High School Musical (2006)
The Disney Channel original that put Zac Efron and Vanessa Hudgens on the map 10 years ago is a total trip today. If you can stand a teen dramedy with a corny-sweet teeny-bopping soundtrack, Troy and Gabriella's budding romance and bucking of the high school hierarchy will warm your frigid heart. Honestly, it's worth watching for a look back at Efron's shaggy man-bangs alone. (Bonus: If you can't get enough saccharine song-and-dance numbers, HSM 2 is streaming on Netflix, too.)
Menace II Society (1993)
Following in the wake of John Singleton's more hopeful Boyz n the Hood, this brooding thriller from the Hughes brothers was an urgent, genre-inflected shot to the heart. Telling the story of Caine Lawson (Tyrin Turner), a teenager in South Central LA, the directors paint a vivid portrait of a young man trapped in a violent, unforgiving world with no options to escape. While some '90s gang dramas were filled with clichés, Menace II Society is an unsentimental and stylishly filmed achievement, a movie that's as rewatchable as it is unsettling.

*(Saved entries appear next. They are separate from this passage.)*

Se 14.578 11.683 8.21
Se 2.103 16.119 8.214
Se 14.501 16.068 8.162
Se 6.225 16.173 8.233
Se 10.357 16.167 8.207
Se 18.746 16.154 8.198
Se 14.588 20.644 8.224
Se 6.155 20.715 8.199
Se 10.398 20.682 8.208
Se 14.673 2.649 8.25
Se 6.198 2.717 8.303
Se 10.402 2.684 8.261
Sn 0.346 4.23 8.258
Se 14.631 7.088 8.272
Se 18.758 7.136 8.27
Se 2.059 20.61 8.289
Sn 20.719 0.048 8.398
Se 18.933 2.541 8.443
Se 2.063 7.099 8.391
Se 16.73 0.311 10.611
Se 8.324 0.411 10.649
Se 4.054 0.596 10.644
Sn 2.074 2.616 10.601
Se 12.532 9.437 10.641
Se 16.658 9.428 10.633
Se 12.399 13.816 10.65
Se 4.176 13.885 10.649
Se 8.315 13.878 10.609
Se 16.672 13.94 10.628
Se 20.834 13.901 10.628
Se 0.002 18.388 10.586
Se 12.461 18.385 10.597
Se 8.278 18.471 10.641
Sn 18.929 20.492 10.633
Se 12.529 0.442 10.667
Se 12.557 4.844 10.684
Se 8.36 4.987 10.7
Se 8.238 9.233 10.685
Se 4.144 9.429 10.664
Se 20.837 9.416 10.697
Se 16.587 18.258 10.664
Se 4.167 18.386 10.712
Se 16.722 4.869 10.77
Se 20.775 4.986 10.81
Sn 10.505 11.332 10.839
Sn 14.648 15.875 10.842
Sn 19.235 1.449 10.902
Sn 10.443 2.281 10.917
Sn 14.679 2.274 10.905
Se 3.912 4.664 10.861
Sn 14.657 6.718 10.944
Sn 10.512 6.772 10.912
Sn 18.712 6.84 10.947
Sn 6.406 6.956 10.856
Sn 6.23 11.241 10.901
Sn 2.072 11.31 10.906
Sn 14.605 11.319 10.878
Sn 18.747 11.292 10.897
Sn 10.385 15.733 10.873
Sn 2.081 15.762 10.879
Sn 6.248 15.766 10.889
Sn 18.763 15.806 10.871
Sn 2.061 20.22 10.917
Sn 14.593 20.182 10.893
Sn 6.216 20.327 10.874
Sn 10.407 20.298 10.874
Sn 6.243 2.289 10.955
Sn 1.991 6.78 11.075

A slab (Se48Sn50, charge +1, net moment 1 μB), relaxed in r2SCAN+rVV10:
98
Lattice="20.8404 0 0 0 22.4615 0 0 0 19" pbc="T T F"
Sn 20.605 4.628 7.942
Sn 4.229 22.254 7.912
Sn 8.387 0.007 8.031
Sn 4.125 4.334 7.975
Sn 8.319 4.517 8.008
Sn 8.29 9.055 8.026
Sn 4.123 13.527 8.05
Sn 12.547 0.021 8.087
Sn 16.762 0.153 8.136
Sn 12.426 4.534 8.069
Sn 16.501 4.652 8.137
Sn 0.082 8.941 8.101
Sn 4.172 9.006 8.054
Sn 12.364 9.126 8.121
Sn 0.006 13.506 8.103
Sn 16.753 13.486 8.131
Sn 8.231 13.637 8.129
Sn 8.388 17.89 8.115
Sn 16.75 18.048 8.141
Sn 20.781 18.03 8.082
Sn 4.039 18.123 8.069
Sn 12.603 18.067 8.127
Se 2.205 20.424 8.145
Se 6.255 2.629 8.233
Se 6.271 7.147 8.246
Sn 16.506 9.143 8.166
Sn 12.455 13.556 8.163
Se 10.4 2.628 8.303
Se 2.133 7.102 8.281
Se 2.081 11.622 8.34
Se 10.427 11.737 8.339
Se 6.321 16.092 8.312
Se 2.005 16.197 8.33
Se 6.321 20.521 8.322
Se 10.447 20.623 8.347
Se 14.532 2.7 8.382
Se 18.578 2.788 8.356
Se 19.038 6.829 8.435
Se 10.364 7.198 8.357
Se 14.483 7.269 8.368
Se 14.768 11.439 8.377
Se 18.784 11.632 8.388
Se 6.214 11.704 8.356
Se 10.595 16.024 8.365
Se 18.745 16.089 8.397
Se 14.689 16.227 8.373
Se 14.665 20.653 8.384
Se 19.136 21.143 8.492
Sn 2.111 2.173 9.008
Sn 20.738 0.31 9.985
Se 0.685 4.064 10.447
Se 3.857 0.66 10.501
Se 4.29 4.861 10.619
Se 8.279 0.405 10.683
Se 8.308 4.855 10.684
Se 12.416 4.938 10.737
Se 4.167 9.338 10.729
Se 8.29 9.457 10.699
Se 4.129 13.941 10.713
Se 12.484 0.406 10.756
Se 16.642 0.53 10.802
Se 16.532 5.023 10.818
Se 16.896 9.137 10.842
Se 0.068 9.373 10.764
Se 12.424 9.483 10.803
Se 12.689 13.776 10.84
Se 0.016 13.861 10.778
Se 8.358 13.915 10.814
Se 16.696 13.878 10.801
Se 4.19 18.332 10.77
Se 8.413 18.298 10.792
Se 12.543 18.432 10.792
Se 20.821 18.427 10.751
Se 16.775 18.491 10.797
Sn 1.991 20.366 10.796
Sn 6.144 2.269 10.906
Sn 2.088 6.436 10.904
Sn 6.264 6.778 10.919
Sn 10.347 2.263 10.979
Sn 18.698 2.373 11.014
Sn 10.319 6.76 11.017
Sn 14.414 6.867 11.039
Sn 2.121 11.242 11.013
Sn 6.178 11.258 11.02
Sn 14.462 11.324 11.04
Sn 10.292 11.367 11.01
Sn 10.431 15.717 11.033
Sn 2.061 15.788 11.006
Sn 6.171 15.844 10.973
Sn 14.694 15.773 11.043
Sn 6.284 20.131 10.993
Sn 10.454 20.278 11.021
Sn 14.611 20.32 11.05
Sn 14.501 2.325 11.054
Sn 18.568 6.883 11.084
Sn 18.865 11.202 11.052
Sn 18.789 15.726 11.064
Sn 18.826 20.326 11.088

A slab (Se48Sn50, charge +1, net moment 1 μB), relaxed in r2SCAN+rVV10:
98
Lattice="20.8404 0 0 0 22.4615 0 0 0 19" pbc="T T F"
Sn 0.167 22.286 7.754
Sn 4.063 22.448 7.846
Sn 8.316 0.118 7.996
Sn 4.217 17.881 7.977
Sn 20.811 17.865 7.953
Sn 8.348 18.01 8.015
Se 2.121 20.363 7.963
Sn 12.54 0.1 8.058
Sn 16.758 0.163 8.133
Sn 8.357 4.538 8.087
Sn 12.565 4.525 8.144
Sn 4.253 4.856 8.11
Sn 4.075 9.062 8.148
Sn 12.508 13.417 8.12
Sn 4.194 13.478 8.08
Sn 8.385 13.467 8.105
Sn 16.644 13.483 8.138
Sn 20.811 13.476 8.107
Sn 16.67 17.993 8.081
Sn 12.513 18.083 8.068
Se 6.16 2.781 8.203
Sn 12.594 8.931 8.212
Sn 16.778 8.929 8.2
Sn 8.394 9.011 8.16
Sn 20.825 9.041 8.218
Se 6.152 20.726 8.194
Sn 16.891 4.558 8.277
Se 6.124 7.052 8.344
Se 6.341 16.031 8.296
Se 18.69 16.038 8.315
Se 2.098 16.057 8.257
Se 10.443 16.222 8.33
Se 10.403 20.709 8.253
Se 14.699 20.744 8.322
Se 18.866 20.699 8.285
Se 10.431 2.669 8.35
Se 14.678 2.711 8.406
Se 10.434 7.122 8.399
Se 10.457 11.464 8.378
Se 2.083 11.621 8.396
Se 6.314 11.636 8.363
Se 14.551 11.582 8.423
Se 18.72 11.629 8.438
Se 14.576 16.178 8.359
Se 19.12 2.676 8.507
Se 14.725 6.99 8.465
Se 18.822 7.081 8.535
Se 2.045 7.217 8.526
Sn 0.766 3.821 8.948
Sn 1.031 1.18 10.256
Se 3.722 0.546 10.456
Se 0.001 18.29 10.61
Se 4.159 18.344 10.634
Se 12.486 0.406 10.733
Se 8.194 0.46 10.655
Se 4.21 13.888 10.743
Se 8.25 18.503 10.664
Se 12.504 18.515 10.722
Se 16.752 18.469 10.746
Sn 2.042 20.238 10.651
Se 16.734 0.506 10.813
Sn 5.973 2.338 10.84
Se 4.043 4.845 10.776
Se 8.257 4.835 10.773
Se 12.492 4.88 10.829
Se 8.303 9.308 10.818
Se 4.215 9.469 10.809
Se 0.003 13.896 10.765
Se 8.427 13.881 10.763
Se 12.468 13.907 10.77
Se 16.612 13.896 10.804
Se 12.561 9.244 10.889
Se -0.001 9.443 10.889
Se 16.669 9.408 10.858
Sn 18.868 20.248 10.933
Sn 6.162 20.31 10.873
Sn 10.373 20.366 10.928
Sn 10.32 2.24 11.006
Se 16.863 4.73 10.984
Sn 6.161 6.692 11.041
Sn 6.276 11.306 11.041
Sn 2.104 15.768 10.95
Sn 6.303 15.752 10.972
Sn 10.436 15.805 11
Sn 14.551 15.773 11.025
Sn 18.742 15.76 10.997
Sn 14.606 20.342 10.991
Sn 14.554 2.28 11.059
Sn 18.69 2.462 11.13
Sn 10.359 6.718 11.069
Sn 14.565 6.71 11.114
Sn 10.432 11.137 11.053
Sn 14.602 11.236 11.096
Sn 2.104 11.325 11.077
Sn 18.736 11.299 11.117
Se 0.079 5.021 11.246
Sn 18.84 6.812 11.213
Sn 2.106 6.89 11.214

A slab (Se48Sn50, charge +1, net moment 1 μB), relaxed in HSE06:
98
Lattice="20.9809 0 0 0 22.5508 0 0 0 19" pbc="T T F"
Sn 0.16 22.36 7.761
Sn 4.102 22.502 7.828
Se 2.131 20.44 7.931
Sn 8.374 0.117 8.018
Sn 20.948 17.949 7.987
Sn 4.241 17.958 8.005
Sn 8.408 18.085 8.044
Sn 12.623 0.108 8.093
Sn 8.41 4.566 8.094
Sn 4.306 4.912 8.109
Sn 4.213 13.548 8.11
Sn 8.427 13.539 8.133
Sn 12.597 13.488 8.146
Sn 20.951 13.542 8.137
Sn 16.776 18.069 8.112
Sn 12.594 18.158 8.105
Sn 16.863 0.167 8.176
Se 6.206 2.814 8.15
Sn 12.645 4.55 8.161
Sn 12.671 8.99 8.224
Sn 16.877 8.988 8.221
Sn 4.096 9.104 8.167
Sn 8.471 9.087 8.176
Sn 20.961 9.086 8.241
Sn 16.76 13.552 8.17
Se 2.105 16.129 8.232
Se 6.206 20.788 8.169
Se 10.474 20.795 8.228
Se 10.497 2.683 8.306
Sn 17 4.581 8.298
Se 6.166 7.096 8.296
Se 10.522 11.526 8.344
Se 6.347 11.7 8.326
Se 6.381 16.102 8.266
Se 18.813 16.113 8.29
Se 14.671 16.244 8.337
Se 10.514 16.286 8.31
Se 14.794 20.831 8.308
Se 18.985 20.778 8.279
Se 14.768 2.732 8.373
Se 14.808 7.039 8.42
Se 10.503 7.179 8.352
Se 14.649 11.646 8.394
Se 2.092 11.676 8.358
Se 18.846 11.684 8.401
Se 19.231 2.685 8.509
Se 18.927 7.137 8.501
Se 2.055 7.251 8.486
Sn 0.733 3.829 8.947
Sn 1.062 1.178 10.259
Se 3.749 0.546 10.427
Se 0.002 18.375 10.643
Sn 2.063 20.328 10.621
Se 8.245 0.473 10.673
Se 4.186 18.42 10.66
Se 8.313 18.571 10.694
Se 12.564 0.417 10.766
Sn 6.01 2.365 10.783
Se 4.097 4.899 10.776
Se 8.312 4.868 10.777
Se 12.561 4.924 10.841
Se 8.364 9.373 10.833
Se 4.235 9.511 10.829
Se 8.475 13.941 10.793
Se 0 13.958 10.795
Se 4.233 13.95 10.774
Se 12.551 13.966 10.795
Se 16.727 13.958 10.837
Se 16.855 18.536 10.776
Se 12.584 18.591 10.758
Sn 6.212 20.378 10.848
Se 16.828 0.528 10.852
Se 12.645 9.295 10.904
Se 16.777 9.46 10.88
Se 20.978 9.484 10.911
Sn 2.112 15.835 10.923
Sn 6.336 15.824 10.942
Sn 18.981 20.316 10.926
Sn 10.444 20.453 10.901
Sn 10.38 2.263 10.962
Sn 14.645 2.306 11.028
Se 16.966 4.764 11
Sn 6.211 6.743 10.996
Sn 10.419 6.766 11.021
Sn 10.497 11.205 11.017
Sn 2.113 11.373 11.038
Sn 6.304 11.362 11
Sn 14.65 15.838 11.002
Sn 18.869 15.831 10.97
Sn 10.503 15.865 10.977
Sn 14.697 20.427 10.972
Sn 18.774 2.517 11.134
Sn 14.622 6.781 11.066
Sn 14.702 11.293 11.065
Sn 18.862 11.352 11.079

The uproarious comedy that kicked off Seth Rogen and Evan Goldberg's writing partnership crams more crude sex jokes than anyone ever thought possible into the heartwarming story of inseparable best friends (Michael Cera and Jonah Hill) on the verge of leaving each other to ship off to college. Factor in some killer party scenes, a then-unknown Emma Stone, and high school horndogs riffing to their hearts' content, and we all want to be McLovin'. Available 2/4
10 Things I Hate About You (1999)
A hell of a lot of movies have tried to revive dusty old Shakespeare plays, but few modernize as effectively as this remake of The Taming of the Shrew. At the peak of his heartthrob powers, a pre-Joker Heath Ledger got paid by some horny teens (including a dweeby 3rd Rock-era Joseph Gordon-Levitt) to seduce Julia Stiles' feisty Kat, an undateable feminist keeping her popular sister home from prom. It's a testament to the teen actors' charm, raucous party scenes, and philosophizing about Prada and Skechers that the Bard would hardly recognize it.